The correct order of ionic radii of ${\text{}}{{\text{Y}}^{{\text{3 + }}}}{\text{, L}}{{\text{a}}^{{\text{3 + }}}}{\text{, E}}{{\text{u}}^{{\text{3 + }}}}{\text{and L}}{{\text{u}}^{{\text{3 + }}}}$ is
(At. no. Y = 39, La = 57, Eu = 63, Lu = 71)
(A) ${\text{ L}}{{\text{u}}^{{\text{3 + }}}}{\text{ < E}}{{\text{u}}^{{\text{3 + }}}}{\text{ < L}}{{\text{a}}^{{\text{3 + }}}}{\text{ < }}{{\text{Y}}^{{\text{3 + }}}}$
(B) ${\text{ L}}{{\text{a}}^{{\text{3 + }}}}{\text{ < E}}{{\text{u}}^{{\text{3 + }}}}{\text{ < L}}{{\text{u}}^{{\text{3 + }}}}{\text{ < }}{{\text{Y}}^{{\text{3 + }}}}$
(C) ${\text{}}{{\text{Y}}^{{\text{3 + }}}}{\text{ < L}}{{\text{a}}^{{\text{3 + }}}}{\text{ < E}}{{\text{u}}^{{\text{3 + }}}}{\text{ < L}}{{\text{u}}^{{\text{3 + }}}}$
(D) ${\text{}}{{\text{Y}}^{{\text{3 + }}}}{\text{ < L}}{{\text{u}}^{{\text{3 + }}}}{\text{ < E}}{{\text{u}}^{{\text{3 + }}}}{\text{ < L}}{{\text{a}}^{{\text{3 + }}}}$

Answer 1

Ionic radii is defined as the distance between the nucleus and the electron in the outermost shell of an ion.

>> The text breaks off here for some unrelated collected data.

{"formula": "GeNbTe4", "sg": "Cmc21", "xc": "r2SCAN+rVV10", "EFG tensor eigenvalue Vzz for Ge [×10²¹ V/m²]": -10.3, "EFG asymmetry (Ge)": 0.41, "magnitude of the Ge quadrupole coupling constant [MHz]": 48.7, "highest nuclear quadrupole resonance frequency of germanium [MHz]": 8.00, "EFG tensor eigenvalue Vzz for Nb [×10²¹ V/m²]": -4.22, "EFG asymmetry (Nb)": 0.19}
{"formula": "TmSCl", "sg": "Pmmn", "xc": "r2SCAN+rVV10", "⟨q_Bader⟩(Tm) [e]": 2.04, "⟨q_Bader⟩(S) [e]": -1.31, "⟨q_Bader⟩(Cl) [e]": -0.73}
{"formula": "scandium gallium oxide Sc3GaO", "sg": "Cmcm", "xc": "r2SCAN meta-GGA", "plasma frequency [eV]": 3.24, "root mean square (RMS) electron velocity on the Fermi surface [×10⁵ m/s]": 3.26, "resistivity–mean free path product (ρλ) [×10⁻¹⁶ Ω m²]": 17.0, "min. plasma freq. [eV]": 1.82, "highest plasma frequency ωp in any direction [eV]": 4.88, "resistivity–mean free path product along the best axis [×10⁻¹⁶ Ω m²]": 8.51}
{"formula": "C28H28Cu2I2N6S2", "sg": "P-1", "xc": "r2SCAN+rVV10", "first-neighbor distance r(H–C) [Å]": 1.08, "first-neighbor distance r(N–C) [Å]": 1.16, "closest C–C contact distance [Å]": 1.38, "first-neighbor distance r(C–S) [Å]": 1.74, "first-neighbor distance r(N–Cu) [Å]": 1.95, "first-neighbor distance r(Cu–I) [Å]": 2.64}
{"formula": "CsNaNpBr5", "sg": "C2/c", "xc": "r2SCAN+U", "calculated Eg [eV]": 2.69}
{"formula": "Ru2IrGa4 intermetallic", "sg": "I4/mmm", "xc": "r2SCAN meta-GGA", "interband contribution to ε2 at 3 eV": 11, "interband contribution to ε2 at 5 eV": 6.2}
{"formula": "OsSbAs", "sg": "Pmn21", "xc": "r2SCAN meta-GGA", "cell volume per atom [Å^3/atom]": 19.3}
{"formula": "nickel palladium vanadium selenide NiPdVSe4", "sg": "Imma", "xc": "r2SCAN meta-GGA", "net magnetization [Bohr magnetons per atom]": 0.24}
{"formula": "niobium manganese boride Nb3Mn4B7", "sg": "Cmcm", "xc": "r2SCAN meta-GGA", "mean Nb Bader volume [Å³]": 11.9, "mean Mn Bader volume [Å³]": 9.7, "mean B Bader volume [Å³]": 8.6}
{"formula": "calcium zinc bismuth antimonide Ca2ZnBiSb", "sg": "Pmmn", "xc": "HSE06 hybrid DFT", "calculated minimum direct band gap [eV]": 0.30, "calculated band gap including spin-orbit coupling [eV]": 0.17, "calculated lowest direct energy gap with spin–orbit effects [eV]": 0.26}
{"formula": "radium silver fluoride Ra2AgF8", "sg": "Immm", "xc": "r2SCAN meta-GGA", "⟨q_Bader⟩(Ag) [e]": 1.55, "⟨q_Bader⟩(Ra) [e]": 1.78, "⟨q_Bader⟩(F) [e]": -0.64}
{"formula": "Na3PmDy2Te6", "sg": "C2/m", "xc": "r2SCAN+rVV10", "first-neighbor distance r(Dy–Te) [Å]": 3.08, "first-neighbor distance r(Pm–Te) [Å]": 3.14, "first-neighbor distance r(Na–Te) [Å]": 3.18}
{"formula": "Sc4Pd2AuZn intermetallic", "sg": "R-3m", "xc": "r2SCAN meta-GGA", "⟨q_Bader⟩(Sc) [e]": 1.58, "⟨q_Bader⟩(Pd) [e]": -1.72, "⟨q_Bader⟩(Au) [e]": -1.85, "⟨q_Bader⟩(Zn) [e]": -1.05}
{"formula": "Cs2EuTa6Cl18", "sg": "R-3", "xc": "r2SCAN+rVV10", "first-neighbor distance r(Ta–Cl) [Å]": 2.46, "first-neighbor distance r(Eu–Cl) [Å]": 2.85, "first-neighbor distance r(Cs–Cl) [Å]": 3.48}
{"formula": "Rb2H2Cl3F", "sg": "Fmm2", "xc": "r2SCAN shifted to the HSE06 gap", "absorption threshold for vertical transitions at α = 1 μm⁻¹ [eV]": 6.44, "calculated onset energy in excess of the band gap Eg [eV]": 0.28, "absorption threshold for vertical transitions at α = 10 μm⁻¹ [eV]": 7.54, "direct-transition absorption coefficient α(589 nm) [per μm]": 0.00, "ideal PCE at 0.5 μm absorber thickness (direct transitions only) [%]": 0.0}
{"formula": "Cs2AgBaCl5", "sg": "Cmc21", "xc": "HSE06 hybrid DFT", "calculated Eg [eV]": 4.51}
{"formula": "terbium aluminum silicide TbAl2Si2", "sg": "P-3m1", "experiment": "volume = 20.00 Å³/atom (diffraction)", "xc": "r2SCAN meta-GGA", "cell volume per atom [Å^3/atom]": 20.0}
{"formula": "lanthanum hafnium boride LaHfB4", "sg": "P6/mmm", "xc": "r2SCAN meta-GGA", "EFG tensor eigenvalue Vzz for La [×10²¹ V/m²]": -25.9, "EFG asymmetry (La)": 0.00, "magnitude of the La quadrupole coupling constant [MHz]": 129, "highest nuclear quadrupole resonance frequency of lanthanum [MHz]": 27.6, "EFG tensor eigenvalue Vzz for Hf [×10²¹ V/m²]": 9.84, "EFG asymmetry (Hf)": 0.00}
{"formula": "Cu2PdAl", "sg": "F-43m", "xc": "r2SCAN meta-GGA", "Cu 3d PDOS at EF (states/eV/Cu atom)": 0.10, "Pd 4d PDOS at EF (states/eV/Pd atom)": 0.21, "Al 3p PDOS at EF (states/eV/Al atom)": 0.45}
{"formula": "Ru2InSn intermetallic", "sg": "Fm-3m", "xc": "r2SCAN meta-GGA", "λ at the reflectance dip [nm]": 460, "reflectance at the dip minimum [%]": 38}
{"formula": "Cu5Zn7 intermetallic", "sg": "C2/m", "xc": "r2SCAN meta-GGA", "⟨q_Bader⟩(Cu) [e]": -0.14, "⟨q_Bader⟩(Zn) [e]": 0.10}
{"formula": "barium palladium antimonide Ba2Pd6Sb", "sg": "C2/m", "xc": "r2SCAN meta-GGA", "mean Ba Bader volume [Å³]": 23.7, "mean Pd Bader volume [Å³]": 20.4, "mean Sb Bader volume [Å³]": 22.3}
{"formula": "AuSb3S", "sg": "P21/m", "xc": "r2SCAN+rVV10", "⟨q_Bader⟩(Au) [e]": -0.79, "⟨q_Bader⟩(Sb) [e]": 0.53, "⟨q_Bader⟩(S) [e]": -0.81}
{"formula": "strontium calcium cadmium bromide SrCaCdBr6", "sg": "P-31c", "xc": "r2SCAN+rVV10", "⟨q_Bader⟩(Sr) [e]": 1.61, "⟨q_Bader⟩(Ca) [e]": 1.57, "⟨q_Bader⟩(Cd) [e]": 1.11, "⟨q_Bader⟩(Br) [e]": -0.72}
{"formula": "Ca3Ni4P4", "sg": "Immm", "xc": "r2SCAN meta-GGA", "D(EF) [per eV per atom]": 0.56}
{"formula": "BaMgSn intermetallic", "sg": "P4/nmm", "xc": "r2SCAN meta-GGA", "plasma frequency [eV]": 1.22, "root mean square (RMS) electron velocity on the Fermi surface [×10⁵ m/s]": 4.70, "resistivity–mean free path product (ρλ) [×10⁻¹⁶ Ω m²]": 167, "min. plasma freq. [eV]": 0.68, "highest plasma frequency ωp in any direction [eV]": 1.41, "resistivity–mean free path product along the best axis [×10⁻¹⁶ Ω m²]": 131}
{"formula": "C16H14", "sg": "P21", "xc": "r2SCAN+rVV10", "⟨q_Bader⟩(C) [e]": -0.05, "⟨q_Bader⟩(H) [e]": 0.05}
{"formula": "B2SO6", "sg": "Ibam", "xc": "r2SCAN meta-GGA", "dE_g/dP [meV/GPa]": 44.3, "calculated ∂Eg/∂(ln V) [eV]": -3.42, "calculated rate of change of the minimum vertical gap with the natural logarithm of volume [eV]": -3.42, "bulk modulus (K) [GPa]": 77.1}
{"formula": "BaZnInSn2 intermetallic", "sg": "I-4m2", "xc": "r2SCAN meta-GGA", "interband contribution to ε2 at 3 eV": 15, "interband contribution to ε2 at 5 eV": 4.6}
{"formula": "yttrium cobalt indium carbide Y2Co2In2C", "sg": "C2/m", "xc": "r2SCAN meta-GGA", "bulk modulus B [GPa]": 84}
{"formula": "manganese fluoride Mn3F10", "sg": "P-1", "xc": "r2SCAN+U", "conduction-band density-of-states effective mass [m_e]": 4.7, "effective DOS Nc (T = 300 K) [per cm³]": 2.5e+20, "energy separation to the next conduction band of the same spin [eV]": 0.27, "effective hole mass [m_e]": 0.77, "mh* (DOS) [m_e]": 1.3, "valence-band effective DOS at 300 K [per cm³]": 3.9e+19}
{"formula": "silver indium fluoride AgIn4F12", "sg": "I4/mmm", "xc": "r2SCAN meta-GGA", "first-neighbor distance r(In–F) [Å]": 2.09, "first-neighbor distance r(Ag–F) [Å]": 2.61}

Due to lanthanide contraction, there is a steady decrease in size of atoms or ions of the rare earth metals with increasing atomic number.

Complete answer:
${\text{L}}{{\text{a}}^{{\text{3 + }}}}{\text{, E}}{{\text{u}}^{{\text{3 + }}}}{\text{and L}}{{\text{u}}^{{\text{3 + }}}}$ belong to the lanthanide series elements. ${{\text{Y}}^{{\text{3 + }}}}$ is a transition element. Generally, across the periodic table the ionic radii decrease and down the group the ionic radii increase. Since ${{\text{Y}}^{{\text{3 + }}}}$ lies above the lanthanide series it has the smaller ionic radii comparatively.
The atomic radius or ionic radii, as according to the Lanthanide Contraction, of these elements decreases as the atomic number increases. It occurs due to the poor shielding effect of the 4f electrons. As we move down the group from left to right in a lanthanide series, the atomic no. increases and for every proton in the nucleus the extra electron goes to 4f orbital.
The lanthanide elements are arranged in the order (according to their atomic number): ${\text{L}}{{\text{a}}^{{\text{3 + }}}}{\text{,E}}{{\text{u}}^{{\text{3 + }}}}{\text{andL}}{{\text{u}}^{{\text{3 + }}}}$ .
Thus, ionic radii decrease along the lanthanide series in the following order:
${\text{L}}{{\text{a}}^{{\text{3 + }}}}{\text{ > E}}{{\text{u}}^{{\text{3 + }}}}{\text{ > L}}{{\text{u}}^{{\text{3 + }}}}$
Hence, the order of ionic radii is
${\text{L}}{{\text{a}}^{{\text{3 + }}}}{\text{ > E}}{{\text{u}}^{{\text{3 + }}}}{\text{ > L}}{{\text{u}}^{{\text{3 + }}}} > {\text{}}{{\text{Y}}^{{\text{3 + }}}}$
In other way, we can write it as
${\text{}}{{\text{Y}}^{{\text{3 + }}}}{\text{ < L}}{{\text{u}}^{{\text{3 + }}}}{\text{ < E}}{{\text{u}}^{{\text{3 + }}}}{\text{ < L}}{{\text{a}}^{{\text{3 + }}}}$
So, the correct option is D.

Note:
Lanthanide contraction decreases ionic radii and it also increases the ionisation energy and electronegativity, thereby separation of lanthanides is very difficult.